The sysctl hook is to prevent silly things to be done by chef
and apps. Most interesting sysctls need root anyway.
The root can detach all progs and do its thing.
Consider tcp_mem sysctl. We've seen it's been misconfigured
and caused performance issues. bpf prog can track what is
being written, alarm, etc.
User namespaces are not applicable here.
Alexei Starovoitov April 12, 2019, 9:27 p.m. UTC | #9
On Fri, Apr 05, 2019 at 12:35:22PM -0700, Andrey Ignatov wrote:
> v2->v3:
> - simplify C based selftests by relying on variable offset stack access.
> 
> v1->v2:
> - add fs/proc/proc_sysctl.c mainteners to Cc:.
> 
> The patch set introduces new BPF hook for sysctl.
> 
> It adds new program type BPF_PROG_TYPE_CGROUP_SYSCTL and attach type
> BPF_CGROUP_SYSCTL.
> 
> BPF_CGROUP_SYSCTL hook is placed before calling to sysctl's proc_handler so
> that accesses (read/write) to sysctl can be controlled for specific cgroup
> and either allowed or denied, or traced.
> 
> The hook has access to sysctl name, current sysctl value and (on write
> only) to new sysctl value via corresponding helpers. New sysctl value can
> be overridden by program. Both name and values (current/new) are
> represented as strings same way they're visible in /proc/sys/. It is up to
> program to parse these strings.
> 
> To help with parsing the most common kind of sysctl value, vector of
> integers, two new helpers are provided: bpf_strtol and bpf_strtoul with
> semantic similar to user space strtol(3) and strtoul(3).
> 
> The hook also provides bpf_sysctl context with two fields:
> * @write indicates whether sysctl is being read (= 0) or written (= 1);
> * @file_pos is sysctl file position to read from or write to, can be
>   overridden.
> 
> The hook allows to make better isolation for containerized applications
> that are run as root so that one container can't change a sysctl and affect
> all other containers on a host, make changes to allowed sysctl in a safer
> way and simplify sysctl tracing for cgroups.

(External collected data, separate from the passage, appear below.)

| Crystal | Symmetry | Case | Functional | Remark | Ratio to the clean film's ballistic conductance (along the same crystal direction) |
|---|---|---|---|---|---|
| cubic rhodium | Fm-3m | free-standing (100) nanofilm (thickness 0.76 nm), 4 atomic layers, with 6.9 Cl atoms/nm² adsorbed in an ordered layer on the top face, 300 K, current along [011] | RPBE on rescaled r2SCAN geometries | not checked against measurements; for the clean film: functionals differ widely on its moments | 0.686 |
| hexagonal molybdenum phosphide | P-6m2 | free-standing (0001) nanofilm (thickness 0.8 nm), 5 atomic layers, both faces Mo-terminated, with 5.5 Cl atoms/nm² adsorbed in an ordered layer on the top face, 300 K, current along [11-20] | RPBE on rescaled r2SCAN geometries | not checked against measurements; the adsorbed atoms are so close that they probably repel and overlap; for the clean film: functionals differ widely on its moments | 0.715 |
| cubic iridium | Fm-3m | free-standing (110) nanofilm (thickness 1.09 nm), 8 atomic layers, with 9.5 F atoms/nm² adsorbed in an ordered layer on the top face, 300 K, current along [1-10] | RPBE on rescaled r2SCAN geometries | not checked against measurements; functionals differ widely on its moments; for the clean film: a lower magnetic state may have been missed | 0.802 |
| cubic nickel monoaluminide | Pm-3m | free-standing (100) nanofilm (thickness 0.72 nm), 5 atomic layers, both faces Al-terminated, with 6.1 O atoms/nm² adsorbed in an ordered layer on the top face, 300 K, current along [011] | RPBE on rescaled r2SCAN geometries | not checked against measurements; for the clean film: a slightly lower magnetic state may exist | 0.693 |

Applied to bpf-next. Thanks!

Andrey,
as a follow up please add a doc describing that this bpf hook cannot be used
as a security mechanism to limit sysctl usage.
Like: explaining that task_dfl_cgroup(current) is checked at the time of read/write,
it's not a replacement for sysctl_perm, root can detach bpf progs, etc.
I think the commit 7568f4cbbeae ("selftests/bpf: C based test for sysctl and strtoX")
gives an idea of what is possible with this hook and intended usage,
but it needs to be clearly documented that it's for 'trusted root' environment.